On 3/21/20 12:51 PM, Rob Cliffe via Python-Dev wrote:
On 21/03/2020 16:15, Eric V. Smith wrote:
On 3/21/2020 11:20 AM, Ned Batchelder wrote:
On 3/20/20 9:34 PM, Cameron Simpson wrote:
On 20Mar2020 13:57, Eric Fahlgren <ericfahlgren@gmail.com> wrote:
On Fri, Mar 20, 2020 at 11:56 AM Dennis Sweeney <sweeney.dennis650@gmail.com> wrote:
If ``s`` is one these objects, and ``s`` has ``pre`` as a prefix, then ``s.cutprefix(pre)`` returns a copy of ``s`` in which that prefix has been removed. If ``s`` does not have ``pre`` as a prefix, an unchanged copy of ``s`` is returned. In summary, ``s.cutprefix(pre)`` is roughly equivalent to ``s[len(pre):] if s.startswith(pre) else s``.
The second sentence above unambiguously states that cutprefix returns 'an unchanged *copy*', but the example contradicts that and shows that 'self' may be returned and not a copy. I think it should be reworded to explicitly allow the optimization of returning self.
My versions of these (plain old functions) return self if unchanged, and are explicitly documented as doing so.
This has the concrete advantage that one can test for nonremoval if the suffix with "is", which is very fast, instead of == which may not be.
So one writes (assuming methods):
prefix = cutsuffix(s, 'abc') if prefix is s: ... no change else: ... definitely changed, s != prefix also
I am explicitly in favour of returning self if unchanged.
Why be so prescriptive?
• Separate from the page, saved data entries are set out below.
Q: What does r2SCAN meta-GGA give for AmBi (R-3m, #166)?
A: The stiffness matrix element C33 is 51.21 GPa, the stiffness matrix element C44 is 34.37 GPa, the highest Γ-point phonon frequency of the simulation cell is 102.3 1/cm, the maximum local spin moment is 6.494 Bohr magnetons, the Hill-averaged Poisson ratio is 0.321 and the longitudinal wave velocity of the polycrystalline aggregate is 2.452 km/s.

Task: estimate the DFT-LDA result for C2As2F12N2Te4 (P21/c) (at 8 GPa).
Answer: calculated bandgap 1.14 eV

Task: estimate the Hartree-Fock result for C3Se8 (P-1, #2) (at 1.5 GPa).
Answer: calculated bandgap 7.28 eV

Q: What does PET-OMAD-S+D3(BJ) (machine-learned potential) give for BiKSSe (R3m, #160) (50% unlike-species pairs, R3m ordering)?
A: The volume is 26.8 Å³ per atom.

Task: estimate the GGA-PBEsol result for Mn2Sn (P-62m).
Answer: net spin moment 2.04 Bohr magnetons per atom
Measurements on Mn2Sn (P63/mmc) find a saturation moment per atom of 0.9 μB.

Q: What does SevenNet-l3i5 (machine-learned potential) give for CoNi5PdPt (P4/mmm, #123) (ε_[110] = +0.5%, uniaxial)?
A: The strain energy is 0.140 meV per atom and the uniaxial normal stress (compression negative) is 0.754 GPa.

Q: What does HSE06 hybrid DFT give for ScGaWO6 (P-31c) (remark: doubtful: it includes the strain energy of another functional's geometry)?
A: The ΔEf is -2.49 eV/atom.

Task: estimate the revTPSS result for molybdenum phosphide (I41md, #109).
Answer: calculated bandgap 0.00 eV
When MoP (P-6m2) is measured, the band gap is 0 eV (a metal, no gap).

Q: What does MACE-MPA-0 (machine-learned potential) give for Cu4PtU (F-43m, #216)?
A: The K0 is 138 GPa.

Q: What does GGA-PBEsol give for AlO3Ti (Pnma, #62) (+3% (001) biaxial strain)?
A: The reflectance at 589 nm is 13.73 %, the real refractive index (589 nm) is 2.108, the imaginary refractive index (589 nm) is 0.338, the real refractive index (193 nm) is 2.341 and the imaginary refractive index (193 nm) is 1.368.

Task: estimate the r2SCAN meta-GGA result for NpOs2Si2 (I4/mmm, #139).
Answer: net spin moment 0.73 Bohr magnetons per atom

Q: What does GGA-PBEsol give for Nb4Si3 (I4/mmm, #139)?
A: The calculated bandgap is 0.00 eV.

Task: estimate the rMGGAC result for CsSbTe2 (R3m).
Answer: average electron effective mass 0.21 m_e

Task: estimate the r2SCAN+rVV10 result for CoGaInO6Sc (R3, #146).
Answer: ΔEf -2.26 eV/atom

Q: What does vdW-DF give for chlorine azide (Cmc21, #36) (at 4 GPa)?
A: The average electron effective mass is 1.32 m_e.

Q: What does GGA-PBEsol give for LaNiRhSbSn (P4/nmm, #129) (-2% (100) biaxial strain)?
A: The volume is 19.7 Å³ per atom.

The semantics of these functions should be about what the resulting string contains. Leave it to implementors to decide when it is OK to return self or not.
The only reason I can think of is to enable the test above: did a suffix/prefix removal take place? That seems like a useful thing. I think if we don't specify the behavior one way or the other, people are going to rely on Cpython's behavior here, consciously or not.
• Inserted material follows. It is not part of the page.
DFT results

| Formula | Method | Mo-Cl distance in the transition state (breaking bond) [Å] | Magnitude of the transition state's imaginary frequency (rigid slab) [cm-1] | Net Bader charge on the adsorbate in the transition state [e] | Zero-point correction to the forward barrier [eV] |
|---|---|---|---|---|---|
| Cl-transfer step from adsorbed MoCl3 to the Mo(111) surface, MoCl3* → MoCl2* + Cl* | rev-vdW-DF2 | 3.53 | 50 | -1.25 | -0.01 |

Is there some python implementation that would have a problem with the "is" test, if we were being this prescriptive? Honest question.
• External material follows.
When neutral antisite Pd on the Ni sublattice (Pd_Ni) in a sheet of NiPdTaTe3 (36-atom simulation cell) is calculated with r2SCAN, the WF is 4.69 eV. We ran HSE06 on Cd substituting for Tl in TlO4Br (Pnma) (1 in 4) (remark: doubtful) and found that its net spin magnetic moment per cell is 0.000 Bohr magnetons and its largest atomic spin magnetic moment is 0.000 Bohr magnetons. When Ta-site Ba (Ba_Ta) in ferroelectric lithium tantalate (R3c, rhombohedral) (site fraction 1/8) is calculated with mTASK, the net spin magnetic moment per cell is 3 Bohr magnetons and the largest atomic spin magnetic moment is 0.637 Bohr magnetons. When In2ZnCu2Se4S (Cm, monoclinic) is calculated with SG4 (remark: doubtful: it includes the strain energy of another functional's geometry), the enthalpy of formation is -0.43 eV/atom. We ran HSEsol on the (11-20) surface of InZnCsCl6 (P312, trigonal) (thickness t = 6.5 Å) and found that its theoretical E_gap is 4.97 eV. We ran HSE06 on a neutral vacant Ga site (Va_Ga) in GaInCa2N2 (P4mm, tetragonal) (24-atom simulation cell) and found that its density of states within about 0.4 eV of the Fermi energy is 0.205 states/eV per atom. When Na substituting for Cu (site 2 of 2) in Cu3AsSe4 (I-42m) (1 in 15) is calculated with r2SCAN+SOC (remark: doubtful: it includes the strain energy of another functional's geometry), the energy of substitution is -0.98 eV. When ZnYGe (P63/mmc, hexagonal) is calculated with r2SCAN, the density of states within about 0.4 eV of the Fermi energy is 0.215 states/eV per atom. When the (110) surface of Zn3Ca2Sr (P4/mmm, tetragonal) (thickness t = 7.8 Å) is calculated with r2SCAN, the average nearest-neighbor distance ⟨dNN⟩ is 3.111 Å, the separation of the film's two opposite outermost atomic planes is 5.698 Å and the shortest nearest-neighbor distance is 3.012 Å. When a neutral vacant Ti site (Va_Ti) (site 2 of 2) in Ti2HfO6 (Cm, monoclinic) (36-atom supercell, elemental reference states) is calculated with HSE06 (remark: doubtful: the cell isn't fully relaxed), the formation energy E_f is 16.35 eV. When Zr-site Hf (Hf_Zr) in Ga2Zr (Cmmm, orthorhombic) (25% Hf-doped) is calculated with r2SCAN, the lattice parameter a is 3.971 Å, the b is 12.88 Å, the cell parameter along the c axis is 4.120 Å, the doped-site bond distance d_avg, averaged over the 12 nearest neighbours is 2.934 Å and the relative change in volume per atom is -0.822 %. We ran HSEsol on a neutral Cu vacancy (next to 1 Au, 1 Cu and 6 Sn) in Au2Cu3InSn6 (Cm) (36-atom cell) and found that its density of states within about 0.4 eV of the Fermi energy is 0.308 states/eV per atom. We ran r2SCAN on Au2SrSiSe4 (I222, orthorhombic) and found that its lattice parameter a is 6.579 Å, its b is 7.744 Å, its cell parameter along the c axis is 8.437 Å, its density is 6.378 g/cm^3, its average nearest-neighbor distance ⟨dNN⟩ is 2.446 Å and its shortest nearest-neighbor distance is 2.304 Å. We ran rMS-RPBEl on O-site Cl (Cl_O) in CrLa2CaO6 (R-3, rhombohedral) (site fraction 1/18) (remark: doubtful: the cells may differ in a second way, such as a distortion that only some of them made, so their differences needn't come from the stated change) and found that its density of states within about 0.4 eV of the Fermi energy is 0.189 states/eV per atom. We ran SevenNet-0 (machine-learned potential) on Ca3Pt4Si2 (C2/m) and found that its bulk modulus K is 78 GPa. When ZnTiZr4 (P4/mmm, tetragonal) is calculated with r2SCAN, the mean atomic volume is 20.7 Å3/atom.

Of course this would open the question of what to do if the suffix is the empty string. But since "'foo'.startswith('')" is True, maybe we'd have to return a copy in that case. It would be odd to have "s.startswith('')" be true, but "s.cutprefix('') is s" also be True. Or, since there's already talk in the PEP about what happens if the prefix/suffix is the empty string, and if we adopt the "is" behavior we'd add more details there. Like "if the result is the same object as self, it means either the suffix is the empty string, or self didn't start with the suffix".
Eric
*If* no python implementation would have a problem with the "is" test (and from a position of total ignorance I would guess that this is the case :-)), then it would be a useful feature and it is easier to define it now than try to force conformance later. I have no problem with 's.startswith("") == True and s.cutprefix("") is s'. YMMV.
Why take on that "*If*" conditional? We're constantly telling people not to compare strings with "is". So why define how "is" will behave in this PEP? It's the implementation's decision whether to return a new immutable object with the same value, or the same object. As Steven points out elsewhere in this thread, Python's builtins' behavior differ, across methods and versions, in this regard. I certainly didn't know that, and it was probably news to you as well. So why do we need to nail it down for suffixes and prefixes? There will be no conformance to force later, because if the value doesn't change, then it doesn't matter whether it's a new string or the same string. --Ned.